According to the passage on diagonality, what did Johann Wolfgang von Goethe observe?

• _Provided text_:
== == ==

Figure 1.1  Hearst Tower, New York. 2003 Sir Norman Foster. Photo: Joel Levinson

Once the concept is understood, the word diagonality is comfortably embraced as an on-the-mark expression referring to a design motif that is both pervasive and culture-shifting. Countless examples of diagonality can be discovered around the world in art museums and on street corners once the mind and the eye are cued to see them. As the German poet, philosopher, and scientist Johann Wolfgang von Goethe (1749-1832) observed, “We see what we know.” Goethe surely meant the obverse as well: We are blind to what has not yet taken residence in our mind. Whether one has learned to see the phenomenon of Diagonality in all its manifestations, those who have actually employed the diagonal motif know that it offers a productive and liberating approach to solving problems in form, pattern, and structure.

== == ==

• _Collected data_:

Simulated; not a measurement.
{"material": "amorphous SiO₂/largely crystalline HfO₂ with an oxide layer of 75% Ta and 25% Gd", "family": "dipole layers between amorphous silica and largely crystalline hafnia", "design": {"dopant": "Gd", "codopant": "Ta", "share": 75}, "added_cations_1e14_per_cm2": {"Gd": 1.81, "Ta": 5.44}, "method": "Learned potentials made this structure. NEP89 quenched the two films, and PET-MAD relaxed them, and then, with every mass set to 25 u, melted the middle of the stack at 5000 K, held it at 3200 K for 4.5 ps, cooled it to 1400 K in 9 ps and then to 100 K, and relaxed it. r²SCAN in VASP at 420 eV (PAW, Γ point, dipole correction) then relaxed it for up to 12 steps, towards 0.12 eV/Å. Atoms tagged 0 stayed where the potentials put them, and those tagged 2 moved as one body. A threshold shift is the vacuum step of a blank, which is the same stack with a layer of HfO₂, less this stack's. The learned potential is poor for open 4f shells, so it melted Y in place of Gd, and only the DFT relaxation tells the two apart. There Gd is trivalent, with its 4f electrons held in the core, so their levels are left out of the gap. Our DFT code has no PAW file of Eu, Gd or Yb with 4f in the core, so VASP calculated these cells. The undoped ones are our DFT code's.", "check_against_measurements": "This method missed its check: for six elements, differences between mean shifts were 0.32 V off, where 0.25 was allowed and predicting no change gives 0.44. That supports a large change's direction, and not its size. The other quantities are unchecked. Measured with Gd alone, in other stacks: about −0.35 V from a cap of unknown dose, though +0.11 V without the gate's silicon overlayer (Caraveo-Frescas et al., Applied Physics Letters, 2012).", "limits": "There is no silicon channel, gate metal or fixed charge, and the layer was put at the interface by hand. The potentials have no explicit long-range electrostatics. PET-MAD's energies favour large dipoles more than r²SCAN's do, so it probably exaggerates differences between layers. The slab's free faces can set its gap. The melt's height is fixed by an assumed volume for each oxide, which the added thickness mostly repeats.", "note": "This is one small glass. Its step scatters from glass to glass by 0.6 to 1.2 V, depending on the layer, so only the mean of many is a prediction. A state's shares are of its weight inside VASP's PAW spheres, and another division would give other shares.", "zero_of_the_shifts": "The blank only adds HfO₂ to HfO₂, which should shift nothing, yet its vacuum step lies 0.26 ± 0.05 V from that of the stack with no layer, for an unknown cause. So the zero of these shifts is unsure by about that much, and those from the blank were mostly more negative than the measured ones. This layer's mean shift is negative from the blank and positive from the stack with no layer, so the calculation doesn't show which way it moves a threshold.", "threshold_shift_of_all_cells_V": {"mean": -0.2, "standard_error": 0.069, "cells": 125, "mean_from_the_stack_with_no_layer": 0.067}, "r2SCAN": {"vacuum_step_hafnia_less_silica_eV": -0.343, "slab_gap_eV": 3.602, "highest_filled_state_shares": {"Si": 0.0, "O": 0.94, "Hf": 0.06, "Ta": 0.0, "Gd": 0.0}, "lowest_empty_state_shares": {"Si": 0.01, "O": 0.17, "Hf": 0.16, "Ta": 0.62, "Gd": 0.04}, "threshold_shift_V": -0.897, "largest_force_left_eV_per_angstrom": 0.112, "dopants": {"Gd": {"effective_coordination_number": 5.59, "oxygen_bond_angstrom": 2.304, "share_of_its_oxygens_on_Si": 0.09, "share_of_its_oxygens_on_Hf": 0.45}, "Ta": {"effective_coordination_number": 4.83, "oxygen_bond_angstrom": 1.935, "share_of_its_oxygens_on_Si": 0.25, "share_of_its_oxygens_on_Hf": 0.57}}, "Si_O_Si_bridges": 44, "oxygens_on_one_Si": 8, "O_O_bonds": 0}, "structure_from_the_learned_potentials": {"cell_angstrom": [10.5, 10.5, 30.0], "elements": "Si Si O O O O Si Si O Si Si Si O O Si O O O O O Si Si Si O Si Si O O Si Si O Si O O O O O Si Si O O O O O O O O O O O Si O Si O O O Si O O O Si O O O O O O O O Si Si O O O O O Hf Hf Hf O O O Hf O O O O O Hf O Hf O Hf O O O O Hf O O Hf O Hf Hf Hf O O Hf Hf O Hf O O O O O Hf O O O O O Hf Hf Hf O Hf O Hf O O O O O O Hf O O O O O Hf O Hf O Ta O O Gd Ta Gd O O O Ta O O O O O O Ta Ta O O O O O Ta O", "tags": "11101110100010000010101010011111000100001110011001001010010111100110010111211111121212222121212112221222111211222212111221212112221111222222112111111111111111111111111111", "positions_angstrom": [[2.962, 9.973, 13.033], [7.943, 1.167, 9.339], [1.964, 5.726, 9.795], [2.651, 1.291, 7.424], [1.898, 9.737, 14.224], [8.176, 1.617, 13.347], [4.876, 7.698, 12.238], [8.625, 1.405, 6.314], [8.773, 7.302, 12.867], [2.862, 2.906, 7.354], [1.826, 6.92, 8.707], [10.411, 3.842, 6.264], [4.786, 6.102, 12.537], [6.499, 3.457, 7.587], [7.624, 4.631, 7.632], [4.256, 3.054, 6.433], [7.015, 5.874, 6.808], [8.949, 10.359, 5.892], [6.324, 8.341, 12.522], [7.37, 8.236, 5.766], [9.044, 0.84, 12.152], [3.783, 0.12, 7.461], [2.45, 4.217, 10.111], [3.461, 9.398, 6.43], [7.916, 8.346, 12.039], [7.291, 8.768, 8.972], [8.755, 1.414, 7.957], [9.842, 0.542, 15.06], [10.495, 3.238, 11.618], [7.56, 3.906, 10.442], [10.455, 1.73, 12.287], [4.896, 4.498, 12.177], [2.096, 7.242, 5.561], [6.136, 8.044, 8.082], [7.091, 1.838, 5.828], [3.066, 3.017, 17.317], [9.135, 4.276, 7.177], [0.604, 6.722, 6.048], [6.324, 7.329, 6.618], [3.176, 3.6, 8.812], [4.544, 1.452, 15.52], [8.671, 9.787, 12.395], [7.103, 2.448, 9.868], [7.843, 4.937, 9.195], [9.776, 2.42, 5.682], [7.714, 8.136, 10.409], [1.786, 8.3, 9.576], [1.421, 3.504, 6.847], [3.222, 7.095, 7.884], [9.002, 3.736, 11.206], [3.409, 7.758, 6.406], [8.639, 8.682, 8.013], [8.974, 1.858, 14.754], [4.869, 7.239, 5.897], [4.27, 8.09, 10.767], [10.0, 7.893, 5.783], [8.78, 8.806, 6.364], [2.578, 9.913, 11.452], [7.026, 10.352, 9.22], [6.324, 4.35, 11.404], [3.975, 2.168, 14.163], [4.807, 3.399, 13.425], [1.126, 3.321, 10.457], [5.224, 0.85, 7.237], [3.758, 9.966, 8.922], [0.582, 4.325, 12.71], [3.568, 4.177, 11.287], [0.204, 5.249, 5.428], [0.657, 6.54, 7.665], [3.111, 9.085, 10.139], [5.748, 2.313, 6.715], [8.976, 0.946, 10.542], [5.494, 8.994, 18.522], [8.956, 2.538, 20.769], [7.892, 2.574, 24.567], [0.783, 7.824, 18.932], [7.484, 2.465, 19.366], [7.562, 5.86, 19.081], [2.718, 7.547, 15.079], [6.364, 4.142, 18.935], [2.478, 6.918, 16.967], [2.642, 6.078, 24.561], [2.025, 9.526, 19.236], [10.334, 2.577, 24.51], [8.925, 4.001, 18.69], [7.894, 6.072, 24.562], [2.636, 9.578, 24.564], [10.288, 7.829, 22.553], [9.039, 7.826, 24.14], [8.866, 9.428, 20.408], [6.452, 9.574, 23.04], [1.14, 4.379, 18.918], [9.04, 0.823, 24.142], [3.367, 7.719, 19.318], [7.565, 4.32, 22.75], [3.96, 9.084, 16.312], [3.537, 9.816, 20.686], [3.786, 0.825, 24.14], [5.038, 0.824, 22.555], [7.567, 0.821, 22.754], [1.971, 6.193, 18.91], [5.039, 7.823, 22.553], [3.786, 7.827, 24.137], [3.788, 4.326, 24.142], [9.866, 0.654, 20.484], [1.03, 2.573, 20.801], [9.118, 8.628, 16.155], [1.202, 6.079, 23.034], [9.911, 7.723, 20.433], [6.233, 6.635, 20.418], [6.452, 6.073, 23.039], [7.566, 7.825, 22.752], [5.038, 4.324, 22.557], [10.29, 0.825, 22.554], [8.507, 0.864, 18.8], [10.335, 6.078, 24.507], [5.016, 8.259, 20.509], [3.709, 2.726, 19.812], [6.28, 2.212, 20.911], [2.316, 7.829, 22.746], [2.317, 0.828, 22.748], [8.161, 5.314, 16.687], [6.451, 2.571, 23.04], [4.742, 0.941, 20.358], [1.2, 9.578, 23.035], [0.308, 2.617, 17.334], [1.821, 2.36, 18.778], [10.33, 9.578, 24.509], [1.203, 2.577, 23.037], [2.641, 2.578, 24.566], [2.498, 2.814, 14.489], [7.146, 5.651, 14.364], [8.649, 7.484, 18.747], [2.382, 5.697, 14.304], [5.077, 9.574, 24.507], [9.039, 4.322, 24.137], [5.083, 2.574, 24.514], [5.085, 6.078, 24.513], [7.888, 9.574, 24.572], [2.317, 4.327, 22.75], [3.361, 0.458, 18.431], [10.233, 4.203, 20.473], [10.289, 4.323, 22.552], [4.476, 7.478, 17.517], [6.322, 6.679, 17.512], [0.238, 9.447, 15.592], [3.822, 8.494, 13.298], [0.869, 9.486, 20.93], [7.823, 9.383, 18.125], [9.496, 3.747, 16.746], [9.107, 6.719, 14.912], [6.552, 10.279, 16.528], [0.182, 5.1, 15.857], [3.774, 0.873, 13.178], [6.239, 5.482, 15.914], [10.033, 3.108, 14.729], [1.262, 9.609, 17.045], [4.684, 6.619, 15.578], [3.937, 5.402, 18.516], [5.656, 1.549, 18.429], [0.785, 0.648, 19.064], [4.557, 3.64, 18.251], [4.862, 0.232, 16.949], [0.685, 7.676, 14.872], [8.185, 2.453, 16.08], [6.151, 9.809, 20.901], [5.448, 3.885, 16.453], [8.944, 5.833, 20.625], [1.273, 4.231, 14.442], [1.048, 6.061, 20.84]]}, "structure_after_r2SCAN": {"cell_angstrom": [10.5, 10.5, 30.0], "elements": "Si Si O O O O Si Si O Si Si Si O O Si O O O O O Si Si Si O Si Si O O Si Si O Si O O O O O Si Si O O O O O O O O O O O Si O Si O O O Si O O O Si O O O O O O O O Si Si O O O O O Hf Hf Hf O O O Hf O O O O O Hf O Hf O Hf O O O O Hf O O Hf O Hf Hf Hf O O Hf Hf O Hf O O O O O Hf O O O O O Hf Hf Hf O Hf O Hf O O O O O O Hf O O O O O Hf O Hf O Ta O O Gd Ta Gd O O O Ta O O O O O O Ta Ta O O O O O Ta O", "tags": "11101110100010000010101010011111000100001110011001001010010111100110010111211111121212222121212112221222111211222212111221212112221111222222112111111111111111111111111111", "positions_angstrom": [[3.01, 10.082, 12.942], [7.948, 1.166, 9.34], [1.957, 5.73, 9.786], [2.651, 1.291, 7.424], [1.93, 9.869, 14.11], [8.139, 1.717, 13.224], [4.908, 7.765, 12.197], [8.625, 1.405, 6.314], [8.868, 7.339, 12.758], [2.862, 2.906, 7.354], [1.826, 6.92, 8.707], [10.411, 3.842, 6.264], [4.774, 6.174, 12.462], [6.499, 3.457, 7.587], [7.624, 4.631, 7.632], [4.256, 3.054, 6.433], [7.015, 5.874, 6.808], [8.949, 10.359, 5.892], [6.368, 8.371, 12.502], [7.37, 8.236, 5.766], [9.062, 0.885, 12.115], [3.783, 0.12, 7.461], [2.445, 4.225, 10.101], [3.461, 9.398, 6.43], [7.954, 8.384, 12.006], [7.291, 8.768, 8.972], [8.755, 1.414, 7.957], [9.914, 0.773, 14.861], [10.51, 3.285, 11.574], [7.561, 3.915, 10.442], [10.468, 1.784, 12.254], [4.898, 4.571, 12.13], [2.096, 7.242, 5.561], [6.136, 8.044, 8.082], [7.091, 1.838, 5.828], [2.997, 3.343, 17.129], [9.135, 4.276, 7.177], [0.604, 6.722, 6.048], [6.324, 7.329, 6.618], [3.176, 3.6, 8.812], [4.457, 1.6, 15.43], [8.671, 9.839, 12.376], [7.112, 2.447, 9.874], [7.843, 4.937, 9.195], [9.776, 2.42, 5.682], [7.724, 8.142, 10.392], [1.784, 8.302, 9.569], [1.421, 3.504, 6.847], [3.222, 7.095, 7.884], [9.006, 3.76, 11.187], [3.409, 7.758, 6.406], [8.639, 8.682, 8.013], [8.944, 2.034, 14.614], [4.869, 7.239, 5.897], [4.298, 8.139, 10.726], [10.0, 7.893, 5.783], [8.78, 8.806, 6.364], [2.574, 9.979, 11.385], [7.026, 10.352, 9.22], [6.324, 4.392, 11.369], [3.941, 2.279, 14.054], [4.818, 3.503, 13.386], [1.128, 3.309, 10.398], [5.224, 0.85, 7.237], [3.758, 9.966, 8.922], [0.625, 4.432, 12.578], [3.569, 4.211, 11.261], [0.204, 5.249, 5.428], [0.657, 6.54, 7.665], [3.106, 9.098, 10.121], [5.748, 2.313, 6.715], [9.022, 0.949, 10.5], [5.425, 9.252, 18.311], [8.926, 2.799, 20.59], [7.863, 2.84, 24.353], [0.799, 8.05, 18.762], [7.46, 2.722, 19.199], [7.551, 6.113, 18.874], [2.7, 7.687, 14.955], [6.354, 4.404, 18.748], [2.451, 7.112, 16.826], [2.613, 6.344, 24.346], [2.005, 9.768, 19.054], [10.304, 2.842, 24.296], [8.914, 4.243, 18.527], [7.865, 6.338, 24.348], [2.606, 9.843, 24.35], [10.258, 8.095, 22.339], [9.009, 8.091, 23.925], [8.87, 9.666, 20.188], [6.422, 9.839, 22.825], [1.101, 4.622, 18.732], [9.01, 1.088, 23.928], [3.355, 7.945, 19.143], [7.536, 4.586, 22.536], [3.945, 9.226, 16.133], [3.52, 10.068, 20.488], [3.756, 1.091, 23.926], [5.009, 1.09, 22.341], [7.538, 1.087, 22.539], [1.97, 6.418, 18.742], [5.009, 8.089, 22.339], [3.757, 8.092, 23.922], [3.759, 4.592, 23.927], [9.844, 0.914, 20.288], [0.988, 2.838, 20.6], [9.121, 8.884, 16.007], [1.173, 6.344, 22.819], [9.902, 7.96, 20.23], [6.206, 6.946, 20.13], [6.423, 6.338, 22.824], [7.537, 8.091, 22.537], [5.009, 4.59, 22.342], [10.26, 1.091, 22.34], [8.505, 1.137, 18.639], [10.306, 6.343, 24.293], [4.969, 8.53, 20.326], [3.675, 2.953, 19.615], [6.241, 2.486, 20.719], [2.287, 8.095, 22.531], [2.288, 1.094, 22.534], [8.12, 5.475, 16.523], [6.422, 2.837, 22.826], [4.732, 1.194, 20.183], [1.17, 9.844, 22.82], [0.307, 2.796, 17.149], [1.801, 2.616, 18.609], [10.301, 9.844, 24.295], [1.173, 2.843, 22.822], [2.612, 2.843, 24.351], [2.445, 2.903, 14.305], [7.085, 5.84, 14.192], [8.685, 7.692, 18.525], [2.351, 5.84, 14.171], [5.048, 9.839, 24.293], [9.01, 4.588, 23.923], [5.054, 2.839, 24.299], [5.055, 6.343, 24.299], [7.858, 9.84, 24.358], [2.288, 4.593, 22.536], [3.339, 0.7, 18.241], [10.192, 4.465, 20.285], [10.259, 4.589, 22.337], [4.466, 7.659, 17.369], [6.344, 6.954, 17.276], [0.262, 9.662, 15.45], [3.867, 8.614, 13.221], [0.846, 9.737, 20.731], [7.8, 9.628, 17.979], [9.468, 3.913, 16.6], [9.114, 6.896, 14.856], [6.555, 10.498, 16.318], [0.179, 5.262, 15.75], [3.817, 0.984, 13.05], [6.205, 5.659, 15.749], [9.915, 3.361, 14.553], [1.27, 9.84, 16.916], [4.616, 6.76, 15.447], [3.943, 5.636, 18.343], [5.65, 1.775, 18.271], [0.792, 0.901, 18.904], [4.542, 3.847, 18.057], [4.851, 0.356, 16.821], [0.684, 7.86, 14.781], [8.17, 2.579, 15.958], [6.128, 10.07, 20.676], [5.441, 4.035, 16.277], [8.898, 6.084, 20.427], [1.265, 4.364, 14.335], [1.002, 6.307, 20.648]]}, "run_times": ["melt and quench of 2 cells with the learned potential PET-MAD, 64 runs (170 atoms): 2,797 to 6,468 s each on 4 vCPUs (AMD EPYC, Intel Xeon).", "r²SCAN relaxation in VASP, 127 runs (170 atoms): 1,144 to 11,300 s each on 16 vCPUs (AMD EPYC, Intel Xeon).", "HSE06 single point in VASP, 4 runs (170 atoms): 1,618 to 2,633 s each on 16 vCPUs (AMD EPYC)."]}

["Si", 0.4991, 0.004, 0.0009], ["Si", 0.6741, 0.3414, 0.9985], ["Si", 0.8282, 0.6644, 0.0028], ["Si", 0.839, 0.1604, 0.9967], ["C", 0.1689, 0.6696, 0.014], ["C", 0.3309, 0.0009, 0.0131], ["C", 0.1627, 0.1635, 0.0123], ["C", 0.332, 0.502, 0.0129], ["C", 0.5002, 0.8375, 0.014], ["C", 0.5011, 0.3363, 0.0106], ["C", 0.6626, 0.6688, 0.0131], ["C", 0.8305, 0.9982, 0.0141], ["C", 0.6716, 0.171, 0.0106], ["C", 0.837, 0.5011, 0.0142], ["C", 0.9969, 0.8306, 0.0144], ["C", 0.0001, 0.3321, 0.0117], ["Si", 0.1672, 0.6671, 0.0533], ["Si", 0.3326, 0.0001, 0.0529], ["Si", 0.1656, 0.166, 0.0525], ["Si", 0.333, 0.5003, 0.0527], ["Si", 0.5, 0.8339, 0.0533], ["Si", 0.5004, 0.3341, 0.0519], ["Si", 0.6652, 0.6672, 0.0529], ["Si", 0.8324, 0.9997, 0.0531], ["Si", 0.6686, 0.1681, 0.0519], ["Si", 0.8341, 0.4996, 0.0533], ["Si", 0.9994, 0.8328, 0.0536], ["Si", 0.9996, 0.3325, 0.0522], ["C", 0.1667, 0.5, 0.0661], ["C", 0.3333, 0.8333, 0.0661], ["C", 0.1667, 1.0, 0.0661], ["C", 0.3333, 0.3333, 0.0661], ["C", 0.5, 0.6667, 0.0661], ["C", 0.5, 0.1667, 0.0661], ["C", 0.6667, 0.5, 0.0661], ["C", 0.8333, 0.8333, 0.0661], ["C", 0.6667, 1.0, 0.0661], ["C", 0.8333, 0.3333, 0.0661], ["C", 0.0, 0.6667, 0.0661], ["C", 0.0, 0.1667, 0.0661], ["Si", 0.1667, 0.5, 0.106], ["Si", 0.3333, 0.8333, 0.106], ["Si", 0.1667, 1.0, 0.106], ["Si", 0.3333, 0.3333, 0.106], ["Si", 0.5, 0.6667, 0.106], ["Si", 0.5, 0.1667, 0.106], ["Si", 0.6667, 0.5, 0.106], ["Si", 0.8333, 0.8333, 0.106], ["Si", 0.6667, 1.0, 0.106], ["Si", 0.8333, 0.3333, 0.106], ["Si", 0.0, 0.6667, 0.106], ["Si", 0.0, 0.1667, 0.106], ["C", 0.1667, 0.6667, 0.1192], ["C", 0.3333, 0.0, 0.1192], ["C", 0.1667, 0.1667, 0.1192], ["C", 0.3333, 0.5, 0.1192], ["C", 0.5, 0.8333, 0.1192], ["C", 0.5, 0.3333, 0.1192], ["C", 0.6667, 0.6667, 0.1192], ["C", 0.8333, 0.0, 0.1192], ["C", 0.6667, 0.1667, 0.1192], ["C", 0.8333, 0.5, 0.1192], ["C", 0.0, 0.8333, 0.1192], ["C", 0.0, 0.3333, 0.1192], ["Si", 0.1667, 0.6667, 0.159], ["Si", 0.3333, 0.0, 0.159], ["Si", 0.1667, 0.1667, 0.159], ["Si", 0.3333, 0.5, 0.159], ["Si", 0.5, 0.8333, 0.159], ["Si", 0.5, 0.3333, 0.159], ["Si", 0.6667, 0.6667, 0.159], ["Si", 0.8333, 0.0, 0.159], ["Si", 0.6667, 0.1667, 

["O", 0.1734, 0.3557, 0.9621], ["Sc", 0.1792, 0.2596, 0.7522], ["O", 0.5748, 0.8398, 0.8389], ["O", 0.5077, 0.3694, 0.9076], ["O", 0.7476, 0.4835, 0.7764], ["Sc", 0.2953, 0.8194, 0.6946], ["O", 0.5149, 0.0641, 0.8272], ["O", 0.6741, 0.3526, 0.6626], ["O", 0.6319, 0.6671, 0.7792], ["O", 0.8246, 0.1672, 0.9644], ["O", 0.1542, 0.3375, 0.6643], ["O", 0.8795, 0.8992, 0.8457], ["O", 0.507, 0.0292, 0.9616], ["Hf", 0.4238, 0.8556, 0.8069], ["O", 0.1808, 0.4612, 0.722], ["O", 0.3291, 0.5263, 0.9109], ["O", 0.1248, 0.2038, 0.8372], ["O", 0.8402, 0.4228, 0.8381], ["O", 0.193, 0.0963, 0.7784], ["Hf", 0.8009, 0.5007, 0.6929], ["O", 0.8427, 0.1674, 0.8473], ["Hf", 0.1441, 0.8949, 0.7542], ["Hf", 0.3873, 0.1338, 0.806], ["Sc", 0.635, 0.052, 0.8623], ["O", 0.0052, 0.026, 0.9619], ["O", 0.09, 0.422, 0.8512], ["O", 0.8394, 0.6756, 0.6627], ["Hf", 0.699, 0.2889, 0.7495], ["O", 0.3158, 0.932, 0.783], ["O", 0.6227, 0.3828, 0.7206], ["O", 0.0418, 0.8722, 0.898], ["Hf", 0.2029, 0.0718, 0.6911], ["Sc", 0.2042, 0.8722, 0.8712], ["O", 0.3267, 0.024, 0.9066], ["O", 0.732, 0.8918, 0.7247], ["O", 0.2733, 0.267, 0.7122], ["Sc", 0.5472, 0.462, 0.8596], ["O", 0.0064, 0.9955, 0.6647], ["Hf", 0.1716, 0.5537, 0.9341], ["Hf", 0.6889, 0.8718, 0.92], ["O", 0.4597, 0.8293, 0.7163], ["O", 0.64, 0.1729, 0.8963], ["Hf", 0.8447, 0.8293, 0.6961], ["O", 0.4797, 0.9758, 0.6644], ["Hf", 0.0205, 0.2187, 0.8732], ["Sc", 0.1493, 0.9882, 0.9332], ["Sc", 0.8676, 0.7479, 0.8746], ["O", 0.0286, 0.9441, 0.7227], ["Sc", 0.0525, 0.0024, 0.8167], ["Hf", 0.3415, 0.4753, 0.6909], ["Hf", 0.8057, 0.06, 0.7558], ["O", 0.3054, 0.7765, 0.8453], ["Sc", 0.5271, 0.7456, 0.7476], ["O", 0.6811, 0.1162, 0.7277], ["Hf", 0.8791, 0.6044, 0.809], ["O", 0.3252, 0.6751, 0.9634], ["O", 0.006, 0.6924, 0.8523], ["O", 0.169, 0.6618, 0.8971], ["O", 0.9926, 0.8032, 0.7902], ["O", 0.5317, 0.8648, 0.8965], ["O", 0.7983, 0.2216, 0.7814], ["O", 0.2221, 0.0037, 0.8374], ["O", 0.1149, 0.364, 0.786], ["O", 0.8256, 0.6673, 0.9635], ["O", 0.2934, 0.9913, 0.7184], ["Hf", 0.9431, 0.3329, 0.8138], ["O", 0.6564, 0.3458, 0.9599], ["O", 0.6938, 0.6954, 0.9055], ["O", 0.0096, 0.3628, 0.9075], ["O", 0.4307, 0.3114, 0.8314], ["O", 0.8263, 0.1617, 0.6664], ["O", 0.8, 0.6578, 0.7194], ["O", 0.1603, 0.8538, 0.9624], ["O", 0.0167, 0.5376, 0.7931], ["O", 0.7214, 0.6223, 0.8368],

== == ==

• _Result_:
“We see what we know.”